In today’s video, we look at my heritage (not that I have specific boating heritage, being from the dry Canadian prairies and all) with this awesome but not oft-played tune. Consider it a lesson in culture! 🙂
Sheet music for Canadian Boat Song
Sheet Music for Canadian Boat Song – my piano arrangement
Canadian Boat Song – Backstory
Canadian Boat Song might has Gaelic origins, and first appeared on record in the 19th century. It’s unknown who composed it, but what we do know is that Canadian voyagers sang it as they traveled on the St Lawrence River, from Ottawa to Montreal, and as far as Lake Superior at Thunder Bay. As you’ll see, the piece was written in 6/8, like boat songs around the world, because it’s got this rowing, rocking motion to it.
when to attempt this piece
So I labeled this as beginner piano, but it’s really not simple, and I recommend somewhere between 3-6 months of practice before attempting this one. The RH is highly decorated with thirds and sixths for harmony. If that is too difficult for you, you can learn it playing just the top notes, and save the harmony for a later time.
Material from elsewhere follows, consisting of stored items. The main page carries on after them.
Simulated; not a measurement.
{"formula": "Li2PtF6", "space_group": "P4_2/mnm", "property": "lattice thermal conductivity", "of": {"temperature_K": 300}, "method": {"name": "the phonons' Boltzmann equation with three-phonon, four-phonon and isotope scattering, and wave-like tunnelling between branches, on forces from r²SCAN", "program": "The DFT code, phono3py 4.13 and FourPhonon 1.3, with our own scripts for the force constants", "known_error": "In our test of r²SCAN near 300 K on 7 crystals with such strongly damped phonons, it was typically a factor of 1.4 from the measured value, and mostly too low."}, "notes": ["The conductivity is a mean over directions, for the perfect lattice as it is at 0 K, whether or not that survives to this temperature.", "The force constants were fitted to the forces in 66 randomly displaced supercells, with Born charges found by perturbation theory with r²SCAN.", "The strongest bonds set the cubic forces' share, which says little of a loosely held atom.", "The carriers' medians are weighted by the heat that each mode carries, and that of the free path needn't be the product of the other two. These medians follow whichever modes still carry the heat, so more scattering can raise them.", "Branches are counted from the lowest at each wavevector.", "The phonons' mesh has 405 wavevectors, and a listed mode's share of the heat is that of all its equivalent wavevectors together. The modes nearest Γ also stand for the longer waves that the mesh misses, so their shares, and those of the lowest frequencies, depend on the mesh.", "Tunnelling between branches is in the conductivity, and is left out of the shares of the heat and of the medians.", "An element's sites are numbered in the order in which the structure lists them.", "Wavevectors q are in the reciprocal axes of the conventional cell.", "The values leave out spin–orbit coupling.", "The remaining notes are on the crystal's structure and ground state.", "In our tests on compounds of Rh, Ir, Pd, Pt or Au with oxygen or a halogen, the gap in r²SCAN was typically 30 to 50% narrower than HSE06's, which may itself be too wide.", "With spin–orbit coupling a gap in r²SCAN is usually too narrow, so it needn't be nearer the real one than the gap without."], "caution": "Some of these results are doubtful; see the notes after them.", "structure": {"cell": {"a": 4.625, "c": 9.115}, "sites": [["Li", "4e", 0, 0, 0.3366], ["Pt", "2a", 0, 0, 0], ["F", "4f", 0.2973, 0.2973, 0], ["F", "8j", 0.3063, 0.3063, 0.3379]], "relaxed_in": "r²SCAN", "starting_structure": "a measured one from the Crystallography Open Database"}, "values": {"conductivity_W_per_m_K": 3.2, "conductivity_by_axis_W_per_m_K": {"a": 3.3, "b": 3.3, "c": 3.0}, "isotopically_pure_conductivity_W_per_m_K": 3.2, "conductivity_in_100_nm_grains_W_per_m_K": 2.6, "conductivity_by_axis_within_one_100_nm_grain_W_per_m_K": {"a": 2.7, "b": 2.7, "c": 2.3}, "frequency_below_which_heat_is_carried_in_100_nm_grains_cm-1": {"50%": 64, "90%": 217}, "percent_of_heat_by_the_lowest_three_branches_in_100_nm_grains": 57, "lattice_thermal_diffusivity_mm2_per_s": 1.0, "isochoric_heat_capacity_MJ_per_m3_K": 3.08, "heat_carriers": {"median_free_path_nm": 15, "median_speed_km_per_s": 2.2, "median_lifetime_ps": 5.7, "percent_of_heat_capacity_that_carries_half_the_heat": 1.4}, "frequency_below_which_heat_is_carried_cm-1": {"50%": 56, "90%": 195}, "percent_of_heat_by_frequency_cm-1": {"0 to 25": 12, "25 to 50": 33, "50 to 75": 23, "75 to 100": 12, "100 to 125": 4, "125 to 150": 3, "150 to 175": 1, "175 to 200": 3, "200 to 225": 2, "225 to 250": 3, "over 250": 4}, "percent_of_heat_by_branch": {"1": 33, "2": 15, "3": 16, "4": 4, "5": 6, "6": 4, "7 to 54": 22}, "modes_that_carry_the_most_heat": [{"branch": 1, "at": "q = (1/9, 0, 0)", "equivalent_wavevectors": 4, "frequency_cm-1": 19, "speed_km_per_s": 2.4, "lifetime_ps": 48, "percent_of_heat": 3.8}, {"branch": 3, "at": "q = (1/9, 0, 0)", "equivalent_wavevectors": 4, "frequency_cm-1": 30, "speed_km_per_s": 3.6, "lifetime_ps": 19, "percent_of_heat": 3.6}, {"branch": 1, "at": "q = (1/9, 1/9, 0)", "equivalent_wavevectors": 4, "frequency_cm-1": 19, "speed_km_per_s": 1.9, "lifetime_ps": 79, "percent_of_heat": 3.2}, {"branch": 3, "at": "q = (1/9, 0, 1/5)", "equivalent_wavevectors": 8, "frequency_cm-1": 44, "speed_km_per_s": 3.9, "lifetime_ps": 8.8, "percent_of_heat": 3.0}, {"branch": 1, "at": "q = (1/9, 0, 1/5)", "equivalent_wavevectors": 8, "frequency_cm-1": 25, "speed_km_per_s": 2.3, "lifetime_ps": 24, "percent_of_heat": 2.9}, {"branch": 1, "at": "q = (1/9, 1/9, 1/5)", "equivalent_wavevectors": 8, "frequency_cm-1": 26, "speed_km_per_s": 2.2, "lifetime_ps": 29, "percent_of_heat": 2.9}, {"branch": 1, "at": "q = (2/9, 1/9, 1/5)", "equivalent_wavevectors": 16, "frequency_cm-1": 40, "speed_km_per_s": 2.4, "lifetime_ps": 11, "percent_of_heat": 2.2}, {"branch": 1, "at": "q = (0, 0, 1/5)", "equivalent_wavevectors": 2, "frequency_cm-1": 18, "speed_km_per_s": 2.4, "lifetime_ps": 55, "percent_of_heat": 2.0}], "heat_capacity_weighted_anharmonic_linewidth_percent_of_frequency": 4.7, "cubic_forces_at_classical_thermal_displacements_percent_of_harmonic": 18, "four_phonon_percent_of_heat_carrying_phonons_scattering": 13, "tunnelling_percent_of_conductivity": 10}, "ground_state": {"method": "r²SCAN", "program": "dft", "energy_above_hull_meV_per_atom": 0, "magnetic_order": "none"}, "notes_on_the_results": {"notes": ["The conductivity would be 16% higher without four-phonon scattering, and unchanged in the relaxation-time approximation.", "Our own correction for the longest sound waves, which phono3py's mesh samples poorly, gives 11% of the conductivity.", "The grains' walls are taken to scatter every phonon. The conductivity in grains includes 0.34 W/(m K) of tunnelling, which was calculated again with the walls' scattering added to the modes' widths. The values by axis within one grain include tunnelling.", "Tunnelling isn't calculated again for the mean values without four-phonon scattering and with one isotope of each element, but is held at 0.33 W/(m K).", "By the fitted force constants, the lowest optical mode at Γ is 46 cm⁻¹, moving the atoms mostly perpendicular to c, with 100% of its kinetic energy on F (60% on F2 and 40% on F1); and the lowest mode of the waves that double the cell, at Z, is 42 cm⁻¹, moving the atoms mostly perpendicular to c, with 61% of its kinetic energy on Pt and 35% on F (23% on F2 and 12% on F1). A mode can be low because its atoms are heavy, so these shares needn't show which atom is held most loosely.", "At 300 K its phonons are strongly damped. Heat then also shifts their frequencies, which is left out, and can change the value by a third or more.", "A separate calculation of its harmonic spectrum, by frozen waves, found no imaginary mode at its own wavevectors."]}, "run_times": {"this_property": ["Drawing of randomly displaced supercells: 2 s on 4 vCPUs (AMD EPYC).", "r²SCAN single point, 20 runs: from 14 s (54 atoms, 6 k-points) to 22 s (54 atoms, 2×2×2 k-mesh) on 4 vCPUs (AMD EPYC), summing to 6.0 min.", "r²SCAN single point, 50 runs: from 7 s (90 atoms, 3 k-points) to 15 s (90 atoms, 2×2×2 k-mesh) on 16 vCPUs (AMD EPYC), summing to 8.7 min.", "r²SCAN DFPT permittivity and Born charges with their ground state (18 atoms, 75 k-points, further k-points of its own for the field's response): 17 s on 16 vCPUs (AMD EPYC).", "phono3py and FourPhonon, phonon Boltzmann transport with three-phonon scattering and randomly sampled four-phonon processes, after a fit of force constants to given forces (18 atoms, 405 three-phonon q-points): 2.5 min on 16 vCPUs (AMD EPYC).", "Together these used 3.5 vCPU-hours."]}}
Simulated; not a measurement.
{"series": "A film of a polar (Pca2₁) fluorite-type crystal (001), 8 cation planes thick, at the polar bulk's lattice, between N-ended WN(0001) electrodes", "what_changes": "the film", "about": "These values are gathered from the members' own records, and the series may have further members that aren't given here. A pair of members is compared in the methods that have both. The methods disagree on it if two put it in opposite orders, each by more than any stated margin, and it's otherwise too close to tell if one is within that margin. Signs are counted likewise. A percentage is null where the mean size is within the margin. Agreement between methods doesn't show that they're right.", "quantities": [{"quantity": "the electron barrier at the top electrode, with the polarisation pointing towards it, with HSE06's band edges, in eV", "methods_and_checks": ["Each is a shorted, periodic stack of one domain at 0 K, relaxed in r²SCAN+rVV10 in VASP from interfaces that the learned potential PET-MAD proposed. The other methods are single points on that structure. The electrodes are strained onto the film, by amounts and in cells that can differ between members. An alloy is one ordered arrangement. A barrier is the distance from the Fermi level to the film's band edge, extrapolated to its outermost cations along the straight line of the electrostatic potential at its middle's atoms, whose slope is the field. The values with HSE06's edges are r²SCAN+rVV10's, moved by HSE06's shift of the edge in the film's bulk, so for one bulk their changes are r²SCAN+rVV10's own. These ideal interfaces miss our marks against measured ones, which are rough, oxidised and full of defects. So far 46 barriers with HSE06's edges are a mean of 0.5 eV (22%) off, and their changes between electrodes 0.4 eV (92%), with 75% of signs right. In GaN the Fermi level always came out too near the valence band, by up to 1.2 eV. In our own tests, HSE06 in the whole stack differed from its edges alone by a mean of 0.14 eV, and by up to 0.5 (16%). An electrode twice as thick moved two stacks' barriers by up to 0.07 eV (3%), and Quantum ESPRESSO matched VASP's PBEsol barriers to a mean of 0.01 eV (under 1%). Faces of nearly the same energy can have very different barriers, and the search can miss a lower one. In 19 cases that were searched again, 17 ended within 0.04 J/m² and about 0.2 eV (11%) in their barriers. Two, on NbN and TaC, differed by 0.5 and 0.9 J/m², the first with a barrier 0.8 eV (24%) away. Between HfO₂, Hf₀.₅Zr₀.₅O₂ and ZrO₂ on one electrode, beyond the usual shift between those films, a fifth of the barriers differed by over 0.25 eV (13% of their mean), and the worst by 2 eV, which can reverse the change on switching. So such a difference may come from the face that was found, and not from the film or electrode."], "members": [{"member": "HfO₂", "note": "Its cell has 79 Å², with an electrode strained by up to 7%. The film is reconstructed at the face that the polarisation points towards, which can move a barrier by several tenths of an eV. It has doubts on a distorted electrode.", "HSE06's edges on r²SCAN+rVV10's line-up": 4.94}, {"member": "Hf₀.₅Zr₀.₅O₂", "note": "Its cell has 26 Å², with an electrode strained by up to 7%. The film is reconstructed at the face that the polarisation points towards, which can move a barrier by several tenths of an eV. It has doubts on an unfinished relaxation and a distorted electrode.", "HSE06's edges on r²SCAN+rVV10's line-up": 3.26}, {"member": "ZrO₂", "note": "Its cell has 27 Å², with an electrode strained by up to 7%. The film is reconstructed at the face that the polarisation points towards, which can move a barrier by several tenths of an eV. It has doubts on a distorted electrode.", "HSE06's edges on r²SCAN+rVV10's line-up": 3.39}]}, {"quantity": "the electron barrier at the top electrode, with the polarisation pointing towards it, in eV", "methods_and_checks": ["Each is a shorted, periodic stack of one domain at 0 K, relaxed in r²SCAN+rVV10 in VASP from interfaces that the learned potential PET-MAD proposed. The other methods are single points on that structure. The electrodes are strained onto the film, by amounts and in cells that can differ between members. An alloy is one ordered arrangement. A barrier is the distance from the Fermi level to the film's band edge, extrapolated to its outermost cations along the straight line of the electrostatic potential at its middle's atoms, whose slope is the field. These ideal interfaces miss our marks against measured ones, which are rough, oxidised and full of defects. So far 46 barriers with HSE06's edges are a mean of 0.5 eV (22%) off, and their changes between electrodes 0.4 eV (92%), with 75% of signs right. In GaN the Fermi level always came out too near the valence band, 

a band. If it is counted, then by HSE06's own states, at +2 and +1, (+2/+1) lies 0.08 eV inside the conduction band. The energy of so spread an electron depends on the cell. At its one k-point, the perfect crystal's lowest empty level lies 0.87 eV above the conduction-band bottom, and the electron gains up to 0.15 eV by exchange with itself.", "A shallow level's depth isn't the hybrid's own, since the model takes the mass and permittivity that the study in r²SCAN used. HSE06 often makes so wide a gap too narrow, by a few tenths of an eV or, in the widest, by over 2 eV, so levels may lie further from one edge or both than is given, and one just inside the true gap may be missed."], "on DD-RSH-CAM": ["Our DFT code then relaxed the perfect cell and two of the defect's structures in DD-RSH-CAM, on the same lattice. The perfect cell's atoms moved by up to 0.01 Å, which gained 0.01 eV, and the defect's structures were given the same moves beforehand. The valence-band top is the perfect cell's highest level, moved by DD-RSH-CAM's step from its k-point to the true top, and the gap of 3.9 eV is DD-RSH-CAM's by our DFT code. DD-RSH-CAM's share of exact exchange falls from 100% at short range to 23% at long range, which is the inverse of the crystal's electronic permittivity, and is half way between at 0.3 Å.", "At each structure's end our DFT code searched for a lower electronic state, with the net spin free. The atoms were held in that search, so it can miss a state that is lower only once they have moved. For the states that count it found none more than 0.03 eV lower.", "With r²SCAN, VASP also relaxed the states that are stable or nearly so in a larger supercell, of 140 atoms whose images lie 12.4 Å apart, and corrected them likewise. That changed their energies by −0.15 eV at +2. DD-RSH-CAM wasn't run in that cell, and its energies at those charges are given the same changes. Any other charge takes the change of the nearest one that was repeated.", "As the Fermi level rises through the gap, the defect's charge goes from +2 to +1, then 0. (+2/+1) is shallow: no deeper state of its electron was found, and a hydrogen-like model with a calculated band mass of 0.2 free-electron masses binds it by roughly 0.13 eV. (+1/0) is shallow: no deeper state of its electron was found, and a hydrogen-like model with a calculated band mass of 0.2 free-electron masses binds it by roughly 0.034 eV. No negative state was found to be stable in the gap.", "Counting from the valence-band top, the study from r²SCAN's energies, in HSE06's gap of 2.5 eV, has (+2/+1) shallow, about 0.13 eV from the conduction-band bottom by a hydrogen-like model; (+1/0) shallow, about 0.034 eV from the conduction-band bottom by a hydrogen-like model.", "At a charge of +2, it has 5 O at 1.91 to 2.18 Å, and one Zn atom has moved 0.9 Å away from it.", "In DD-RSH-CAM some of the charge is in a band at a charge of +1, so that state is left out.", "The defect's own relaxation in DD-RSH-CAM gained 0.05 eV at +2.", "These further numbers aren't settled. A state at a charge of +1 isn't counted, since some of the charge is in a band. If it is counted, then by DD-RSH-CAM's own states, at +2 and +1, (+2/+1) lies 0.20 eV below the conduction-band bottom. The energy of so spread an electron depends on the cell. At its one k-point, the perfect crystal's lowest empty level lies 0.88 eV above the conduction-band bottom, and the electron gains up to 0.43 eV by exchange with itself.", "A shallow level's depth isn't the hybrid's own, since the model takes the mass and permittivity that the study in r²SCAN used. In our tests on nine oxides of Zn, Cd or main-group metals, DD-RSH-CAM's gap was always wider than the measured one, by 0.7 eV on average. So this gap may be too wide, and levels may lie nearer one edge or both than is given."]}, "run_times": ["HSE06 single point, with a search for lower states, in our DFT code (72 atoms): 217 s on 8 vCPUs (AMD EPYC).", "HSE06 relaxation, with a search for lower states, in our DFT code, 3 runs (72 to 73 atoms): 137 to 1,071 s each on 8 vCPUs (AMD EPYC, Intel Xeon).", "HSE06 band edges of the host in our DFT code (4 atoms): 7 s on 16 vCPUs (AMD EPYC).", "DD-RSH-CAM single point, with a search for lower states, in our DFT code (72 atoms): 311 s on 8 vCPUs (AMD EPYC).", "DD-RSH-CAM relaxation, with a search for lower states, in our DFT code, 3 runs (72 to 73 atoms): 222 to 1,258 s each on 8 vCPUs (AMD EPYC, Intel Xeon).", "DD-RSH-CAM band edges of the host in our DFT code (4 atoms): 9 s on 16 vCPUs (AMD EPYC).", "HSE06 single point of a reference in our DFT code (2 atoms): 24 s on 8 vCPUs (AMD EPYC).", "r²SCAN single point, with a search for lower states, in our DFT code, 2 runs (72 to 73 atoms): 30 to 39 s each on 8 vCPUs (AMD EPYC).", "r²SCAN single point of a reference in our DFT code (2 atoms): 4 s on 8 vCPUs (AMD EPYC)."]}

Learning points for Canadian Boat Song
- Key Signature: There are three sharps in this piece. That’s a lot of sharps. This is indicative of the key of A major, but we’ll talk about that more in the next video (A major scale).
- Italian: Andante, which we’ve talked about before and literally means walking speed. Or in this case, rowing speed.
Two note slurs
There are plenty of two note slurs in this piece. If you missed our discussion on how to play those, check out this video here: How to play two note slurs. They’re going to have that drop-rise effect, where the first note is played in a weighty way, and the second note is lighter and shorter.
It’s all about the details
Watch for the slurs, and importantly, the breaks between them. It takes practice to keep thirds sounding smooth, and even more practice to lift between breaks in the slur.
In the first line. You have some two-note slurs which require a drop-lift action. Since each third shares a note, the best way to make this sound smooth is to hold the E down right until the chord switches, because the C# is repeated in both, and you have to lift between them. This will make sense if you’re looking at the sheet music, or watching the video.
Getting the breaks between slurs isn’t too difficult if you follow the finger numbers correctly, because when you reposition your hand, you will naturally have to lift. The simple rhythm in the left hand 123—456 helps drive the 6/8 rhythm, and isn’t too much trouble to incorporate with the RH – but do make sure you’re comfortable with the RH first.
I know I say this a lot, but this piece is not as easy as it seems at first glance. Depending on your practice habits, you could expect it to take between two weeks to a month to fully polish.